> EXERCISE PROMPT: Set down the line that contains "By experiment, one obtains for La0.45Pr0.05Ca0.5MnO3" and every line after it to the end of the entries, exactly as they stand and nothing more.

Collected data entries
Reported measurements

By experiment, one obtains for La0.45Pr0.05Ca0.5MnO3 (polycrystal) a unit cell of a = 5.415 Å, b = 7.637 Å, c = 5.431 Å.
By experiment, one obtains for CdI2 (hexagonal) a unit cell of a = 4.23 Å, c = 6.85 Å.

The band gap is 2.54 eV in CsHgYSe3, against 1.89 eV in In0.8Ga1.2HgSe4.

Bi4O5I2 is characterized by a bandgap of about 2.18 eV.

What is the bandgap of strontium magnesium tungstate? It is approximately 3.6 eV.

With a bandgap of approximately 3.58 eV, LiLu(MoO4)2 is a wide-gap material.

Ca0.98Mg0.02TiO3 is characterized by a bandgap of 3.44 eV.

Disilver dimolybdate is known to have a bandgap of 2.63 eV.

Another example is Ho4O4Se3, with a bandgap of 1.34 eV.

{"formula": "Nd0.5Na0.5TiO3 (ceramic, at microwave frequency)", "source": "lab-measured", "static permittivity": 98}
{"formula": "La4Mg3W3O18 (ceramic, A-site-deficient perovskite, orthorhombic, at microwave frequency)", "source": "lab-measured", "static permittivity": 24}
{"formula": "SrTiO3 (ceramic, at 2 GHz)", "source": "lab-measured", "static permittivity": 255}
{"formula": "TlCl (at 1 MHz)", "source": "lab-measured", "static permittivity": 32}
{"formula": "Ca0.8Sm0.1333TiO3 (ceramic, at microwave frequency)", "source": "lab-measured", "static permittivity": 119}
{"formula": "Nd2O3 (film, single-crystal thin film)", "source": "lab-measured", "static permittivity": 14}
{"formula": "LiH (Fm-3m, NaCl type)", "source": "lab-measured", "static permittivity": 12}
{"formula": "SiC (6H)", "source": "lab-measured", "static permittivity": 9.7}
{"formula": "(Pb0.94Sr0.06)(Ti0.47Zr0.53)O3 (ceramic, poled, perpendicular to poling axis, constant stress (free))", "source": "lab-measured", "static permittivity": 1480}
{"formula": "Ca0.7La0.3Ti0.7Al0.3O3 (ceramic, at microwave frequency)", "source": "lab-measured", "static permittivity": 44}
{"formula": "Pb0.95Sr0.05(Zr0.52Ti0.44Ni0.04)O3 (ceramic, poled, eps33 at constant stress)", "source": "lab-measured", "static permittivity": 1000}
{"formula": "MgCo3Nb2O9 (ceramic, ordered corundum-type, at microwave frequencies)", "source": "lab-measured", "static permittivity": 15}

> RESULT OF THIS EXERCISE:
By experiment, one obtains for La0.45Pr0.05Ca0.5MnO3 (polycrystal) a unit cell of a = 5.415 Å, b = 7.637 Å, c = 5.431 Å.
By experiment, one obtains for CdI2 (hexagonal) a unit cell of a = 4.23 Å, c = 6.85 Å.

The band gap is 2.54 eV in CsHgYSe3, against 1.89 eV in In0.8Ga1.2HgSe4.

Bi4O5I2 is characterized by a bandgap of about 2.18 eV.

What is the bandgap of strontium magnesium tungstate? It is approximately 3.6 eV.

With a bandgap of approximately 3.58 eV, LiLu(MoO4)2 is a wide-gap material.

Ca0.98Mg0.02TiO3 is characterized by a bandgap of 3.44 eV.

Disilver dimolybdate is known to have a bandgap of 2.63 eV.

Another example is Ho4O4Se3, with a bandgap of 1.34 eV.

{"formula": "Nd0.5Na0.5TiO3 (ceramic, at microwave frequency)", "source": "lab-measured", "static permittivity": 98}
{"formula": "La4Mg3W3O18 (ceramic, A-site-deficient perovskite, orthorhombic, at microwave frequency)", "source": "lab-measured", "static permittivity": 24}
{"formula": "SrTiO3 (ceramic, at 2 GHz)", "source": "lab-measured", "static permittivity": 255}
{"formula": "TlCl (at 1 MHz)", "source": "lab-measured", "static permittivity": 32}
{"formula": "Ca0.8Sm0.1333TiO3 (ceramic, at microwave frequency)", "source": "lab-measured", "static permittivity": 119}
{"formula": "Nd2O3 (film, single-crystal thin film)", "source": "lab-measured", "static permittivity": 14}
{"formula": "LiH (Fm-3m, NaCl type)", "source": "lab-measured", "static permittivity": 12}
{"formula": "SiC (6H)", "source": "lab-measured", "static permittivity": 9.7}
{"formula": "(Pb0.94Sr0.06)(Ti0.47Zr0.53)O3 (ceramic, poled, perpendicular to poling axis, constant stress (free))", "source": "lab-measured", "static permittivity": 1480}
{"formula": "Ca0.7La0.3Ti0.7Al0.3O3 (ceramic, at microwave frequency)", "source": "lab-measured", "static permittivity": 44}
{"formula": "Pb0.95Sr0.05(Zr0.52Ti0.44Ni0.04)O3 (ceramic, poled, eps33 at constant stress)", "source": "lab-measured", "static permittivity": 1000}
{"formula": "MgCo3Nb2O9 (ceramic, ordered corundum-type, at microwave frequencies)", "source": "lab-measured", "static permittivity": 15}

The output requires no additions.